On Monday, January 22, 2018 at 5:51:55 PM UTC+1, Willem Vooijs wrote:
Hi Niklas,

I'm not necessarily advocating a slower release cadence, I see the advantage of having fairly recent libs available for developers.

First issue: Right now, documentation is gathered by reading the SDK code and the demo AppRTC. I can live with that for now, but it should be easier to correlate the prebuilt lib version to a version of the code in Git, which is hard to find out, especially for new users. This correlation is critical, since the SDK changes frequently (which in itself is great) and as a consequence the documentation.

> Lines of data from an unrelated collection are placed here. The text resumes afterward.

First-principles data

With GGA-PBEsol, we obtain for PtCu$_{3}$ (Pm-3m, no. 221) (+2.4% (001) biaxial strain) an electronic density of states near the Fermi level (within about 0.2 eV) of 0.451 states/eV per atom, a mean Fermi velocity ⟨v$_{F}$⟩ of 5.847 10⁵ m/s, a strain energy of 6.142 meV/atom and a mean in-plane stress σ$_{∥}$ (positive = tensile) of 3.235 GPa.
With DFT-LDA, we obtain for LaAuS$_{2}$ (C2/m, no. 12) (remark: without LO-TO splitting) a highest Γ-point phonon frequency of 383 cm-1.
Calculations on La$_{7}$In (Fm-3m, no. 225) (+4.5% axial strain in the [110] direction) with r²SCAN yield a mean atomic volume of 34.8 Å^3/atom.
With GGA-PBEsol, we obtain for InCu$_{2}$Bi (Pmmn, no. 59) a formation energy from the elements of 0.06 eV/atom.
With HSE, we obtain for lanthanum tungsten nitride (LaWN$_{3}$) (P2$_{1}$/m, no. 11) (fixed YWN$_{3}$ cell) a calculated lowest direct bandgap of 2.147 eV. As measured, unstrained LaWN3 (R3c) has a smallest direct gap of 2.2 eV (powder).
Calculations on Y$_{3}$Hg$_{2}$In (P4/mmm, no. 123) with r²SCAN yield an electronic density of states near the Fermi level (within about 0.4 eV) of 0.716 states/eV per atom and a highest Γ-point phonon frequency of the simulation cell of 170.8 cm-1.
With r²SCAN, we obtain for SrAl$_{2}$TeSe$_{3}$ (Aem2, no. 39) a CBM effective mass of 0.44 m_e.
With PET-OMat-S (machine-learned potential), we obtain for BaRuAs (P4/nmm, no. 129) (+2% biaxial (001) strain at constant perpendicular cell length) a strain energy of 8.818 meV/atom and a mean in-plane stress σ$_{∥}$ (positive = tensile) of 2.401 GPa.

[blum] Yes, we are aware that there is, let's say, room for improvement when it comes to documentation ;-) Re. mapping of versions, we provide some guidance in the native section on webrtc.org. E.g., for Android the pre-build version of the library is 1.0.<Cr-Commit-Position>. The hash of the commit can be found in the .pom-file. 

 

Second issue: When wanting to take an Android app to production, we need to be able to rely on a lib that is tested and works in the real world (for example running in latest Chrome). I don't think it is fair to ask Android devs to build their own WebRTC libs for this, since it is a real PITA for multiple reasons. I couldn't even build a specific branch for example, only master.
 

[blum] All code gets tested the same way in our continuous build infrastructure. The closer you are with your app to ToT, the more likely you have a lib that provides fixes for already discovered bugs. A specific Chrome release is not a guarantee for a more stable lib version. There are also multiple Chrome M-releases across canary, dev, beta, and stable. Building on a specific WebRTC commit does not guarantee that you run the exact same code in Chrome and a native app. The development train basically moves always forward and we happen to do a cut when Chrome branches. Generally, I think that if you want to bring a WebRTC app to production, it’s of critical importance to gather your own stats to identify the performance of WebRTC in your environment over time. There are various solutions available either as open source or professional services. This allows you to identify issues early in your test and release cycle and report them.